In this article, I want to address the importance of self-care. No matter who you are, where you live, or where you are from, we are all the same human beings. We have needs and emotions. Most people can shrug off stressors because they have a good foundation to return to and draw on when they are upset.

Trauma survivors often don’t have that experience to draw on, and a minor upset can become a big deal and disrupt our entire day. This is something many people cannot understand.

Why are you so sensitive?

Forget about it.

Let it go and move on.

Just get over it already.

Get a thicker skin.

No matter how many times I hear these, I cringe. Yes, I cringe because the people who say them have completely misunderstood me. People ask me to dig deep to a time when I felt safe and happy to get over a new situation, but the things that make me upset are constant reminders of where I have already been.

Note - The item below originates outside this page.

When Co₂GeSn₂ in No. 69 is calculated with DFT (r2SCAN), the maximum atomic magnetic moment μ_max is 0.55 μ_B, the saturation magnetization is 0.00 T, the absolute spin polarisation at the Fermi level is 0.00 % and the energy change from FM to the most stable non-FM ordering is -14 meV per magnetic atom. When AlB₄CrNiTcV₂ in No. 25 is calculated with DFT (r2SCAN) (remark: the magnetic order is undecided), the maximum atomic magnetic moment μ_max is 0.52 μ_B, the saturation magnetization is 0.14 T, the absolute spin polarisation at the Fermi level is 5 % and the energy change from FM to the most stable non-FM ordering is 1 meV per magnetic atom. When CoCuFeS₄Zn in No. 3 is calculated with r2SCAN+rVV10, the maximum atomic magnetic moment μ_max is 3.43 μ_B, the saturation magnetization is 0.00 T and the energy change from FM to the most stable non-FM ordering is -242 meV per magnetic atom. We ran DFT (r2SCAN) on Mn₅O₁₂Si in No. 65 and found that its maximum atomic magnetic moment μ_max is 2.39 μ_B, its saturation magnetization is 0.00 T and its energy change from FM to the most stable non-FM ordering is -49 meV per magnetic atom. When Ca₃LiN₃Ni₂ in No. 66 is calculated with DFT (r2SCAN) (remark: the magnetic order is undecided), the maximum atomic magnetic moment μ_max is 0.72 μ_B, the saturation magnetization is 0.17 T and the energy change from FM to the most stable non-FM ordering is 0.6 meV per magnetic atom. When AlCMn₂W in No. 123 is calculated with DFT (r2SCAN), the maximum atomic magnetic moment μ_max is 2.86 μ_B, the saturation magnetization is 0.00 T, the absolute spin polarisation at the Fermi level is 0.00 % and the energy change from FM to the most stable non-FM ordering is -75.3 meV per magnetic atom. We ran DFT (r2SCAN) on Al₃Co₄Mn in No. 229 and found that its maximum atomic magnetic moment μ_max is 3.08 μ_B, its saturation magnetization is 0.55 T, its absolute spin polarisation at the Fermi level is 30 % and its energy change from FM to the most stable non-FM ordering is 21 meV per magnetic atom. We ran DFT (r2SCAN) on La5Ta2O12 in C2/m and found that its maximum atomic magnetic moment μ_max is 0.16 μ_B, its saturation magnetization is 0.00 T and its energy change from FM to the most stable non-FM ordering is -9 meV per magnetic atom. When Mn8Co16Si7B in Fm-3m is calculated with DFT (r2SCAN), the maximum atomic magnetic moment μ_max is 3.09 μ_B, the saturation magnetization is 1.33 T, the absolute spin polarisation at the Fermi level is 100 % and the energy change from FM to the most stable non-FM ordering is 92 meV per magnetic atom. We ran DFT (r2SCAN) on MnOS₃Sr₂ in No. 1 and found that its maximum atomic magnetic moment μ_max is 4.21 μ_B, its saturation magnetization is 0.00 T and its energy change from FM to the most stable non-FM ordering is -134 meV per magnetic atom. When Co₄FePbY₁₂ in No. 71 is calculated with DFT (r2SCAN), the maximum atomic magnetic moment μ_max is 2.63 μ_B, the saturation magnetization is 0.00 T, the absolute spin polarisation at the Fermi level is 0.00 % and the energy change from FM to the most stable non-FM ordering is -4 meV per magnetic atom. When Te₄VZr in No. 10 is calculated with r2SCAN+rVV10, the maximum atomic magnetic moment μ_max is 2.39 μ_B, the saturation magnetization is 0.00 T, the absolute spin polarisation at the Fermi level is 0.00 % and the energy change from FM to the most stable non-FM ordering is -23 meV per magnetic atom. We ran DFT (r2SCAN) on Fe₁₀Ge₂Y in No. 139 and found that its maximum atomic magnetic moment μ_max is 2.84 μ_B, its saturation magnetization is 1.71 T, its absolute spin polarisation at the Fermi level is 60 % and its energy change from FM to the most stable non-FM ordering is 13 meV per magnetic atom. We ran r2SCAN+U+rVV10 on CrTiF8 in P-1 (remark: the magnetic order is undecided) and found that its maximum atomic magnetic moment μ_max is 1.56 μ_B, its saturation magnetization is 0.19 T and its energy change from FM to the most stable non-FM ordering is 0.0 meV per magnetic atom. We ran DFT (r2SCAN) on Gd₂Ge₂O₇ in No. 1 (remark: the magnetic order is undecided) and found that its maximum atomic magnetic moment μ_max is 6.88 μ_B, its saturation magnetization is 0.00 T and its energy change from FM to the most stable non-FM ordering is -1 meV per magnetic atom. When CaIr₂O₅ in No. 6 is calculated with DFT (r2SCAN), the maximum atomic magnetic moment μ_max is 0.54 μ_B, the saturation magnetization is 0.00 T, the absolute spin polarisation at the Fermi level is 0.00 % and the energy change from FM to the most stable non-FM ordering is -10 meV per magnetic atom.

It’s like being shot by thousands of tiny nails and not being able to fend off a single one.

The emotional damage was done a long time ago when the brain was still developing. Certain situations affect a trauma survivor more intensely than others. We don’t want to feel this much pain, but our over-reactive brains have reached their quotas for a life time and reacts to everything.

When I hear people argue, fight or raise their voices at me – it all comes back, instantly. I cannot help it and the flood gates open. If you are not a survivor, this sensation feels like being dragged out of a warm bed and thrown into an icy ocean with wave upon wave attacking every follicle of your body at the same time. It is not a nice experience, and it is not something you can just “get over.”

Healing takes time. Time that we often do not have in our busy schedules. I cannot just pop in, emotional meltdown, in my calendar and take a sick day to recover. Life doesn’t work like that. So, I end up crying in the restrooms or at the end of a hallway or in an empty room where I try and mop up my own emotional meltdown off the floor as the tears stream down my face.

These are moments that happen to all survivors. Life gets tough and we need a do-over, a break from our busy schedules and just try and hit that reset button of our emotions.

This is when you need to take time out for self-care. It sounds corny, I know. Why on earth do we need self-care? Well, we do need it. We crave it and our bodies will thank us for it when we give self-care a chance.

Self-care means that we take care of our mental, emotional, physical, environmental, spiritual, recreational and social aspects of our lives.